As we strolled past the NT$10 shop (cool for kids) close by we saw candy floss hawkers with tins of brightly colored sugar waiting to be spun into fonds of sticky floss. Time was running out so we made our way towards the tofu restaurant under the big tree. By this time the smell of the tofu was not unpleasant: in fact the whole time we had been there I didn't feel overwhelmed by the smell at all; a pleasant breeze may have played a part. As our party found a table we ordered a portion of ma la chou dough foo at NT$80. This is stinky tofu that has been cooked in a hot sauce of chilies, onion, garlic and mushrooms. It is hot but not unbearable as some can be. I sampled my first and last mouthful. On reflection, it doesn't taste too bad, it just doesn't taste that good but the fermentation process does give it the texture of an old sponge. After our first foray into the world of stink we opted to share a stinky tofu kebab: large cubes of stinky tofu deep fried then smeared with sauce and barbecued. This is more palatable and eaten hot off the coals is a tasty and satisfying snack.

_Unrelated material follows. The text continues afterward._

"ωB97M-V single point of a molecule in the DFT code, with a search for lower electronic states (5 atoms): 39 s on 8 vCPUs (AMD EPYC).", "rev-vdW-DF2 single point, with a search for lower electronic states (93 atoms): 88 s on 16 vCPUs (Intel Xeon).", "RPBE single point, with a search for lower electronic states (93 atoms): 72 s on 16 vCPUs (Intel Xeon).", "HSE06-D3(BJ) single point, with a search for lower electronic states (93 atoms): 1,201 s on 16 vCPUs (AMD EPYC).", "ωB97M-V single point, with a search for lower electronic states (93 atoms): 1,634 s on 16 vCPUs (AMD EPYC).", "rev-vdW-DF2 single points on 3 structures in the DFT code, with a search for lower electronic states (98 atoms): 377 s on 16 vCPUs (Intel Xeon).", "RPBE single points on 3 structures in the DFT code, with a search for lower electronic states (98 atoms): 107 s on 16 vCPUs (AMD EPYC).", "HSE06-D3(BJ) single points on 3 structures in the DFT code, with a search for lower electronic states (98 atoms): 2,189 s on 16 vCPUs (Intel Xeon).", "ωB97M-V single points on 3 structures in the DFT code, with a search for lower electronic states (98 atoms): 9,227 s on 16 vCPUs (AMD EPYC 9755).", "r²SCAN+rVV10 single points on 3 structures in the DFT code, with a search for lower electronic states (98 atoms): 1,618 s on 16 vCPUs (Intel Xeon).", "r²SCAN+rVV10 force constants by finite differences in the DFT code, 4 runs (93 to 98 atoms): 433 to 1,940 s each on 16 vCPUs (AMD EPYC, Intel Xeon).", "r²SCAN+rVV10 force constants by finite differences in the DFT code (5 atoms): 70 s on 8 vCPUs (AMD EPYC)."]}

Go for the stalls that have the biggest queue as the quality is sure to be better. For stinky san bei tofu go to 137 Shen Keng Street where they also serve deep fried stuffed tofu rolls.
The verdict is out
For me, stinky tofu is OK but I couldn't get excited about it and I certainly wouldn't seek it out. If there are any tofu dishes that deserve fame it should be san bei tofu (three cups tofu) and ma po tofu (spicy tofu with pork). With or without the tofu I can thoroughly recommend an outing here to soak up a part of old Taipei, eat a wacky flavor ice-lolly (Bertie Bott's every flavor beans spring to mind) and try a bowl of Taiwan's most famous dish. Even if you only do it once, it should be here!
Information
Shen Keng lies just a few kilometers east of Mucha, Taipei's southernmost suburb and the city zoo.
TRANSPORT:
By car: Take county route 106 from Mucha past the zoo to Shen Keng, just four kilometers away. Shen Keng Old Street is on the right a few hundred meters after the freeway exit.
There are many places to park a car, but space is at a premium at weekends; arrive early.
By MRT and bus: Take the MRT to Chingmei station. Leave the station by exit two and walk along Ching Chung Street (towards the wooded hills) for a hundred meters. Cross the road to the bus stop opposite and take either bus 660 (which runs every 7-15 minutes until 10 pm daily, the fare is one zone) or the irregular bus 16 (same price). Get off at Shen Keng bus stop, some way into the town, immediately after a large and conspicuous gas station on the right. The ride takes about 20-25 minutes.
When paying a visit to Shen Keng, it's worth avoiding weekend afternoons, as the traffic jams that build up after about 3 pm can become monstrously long.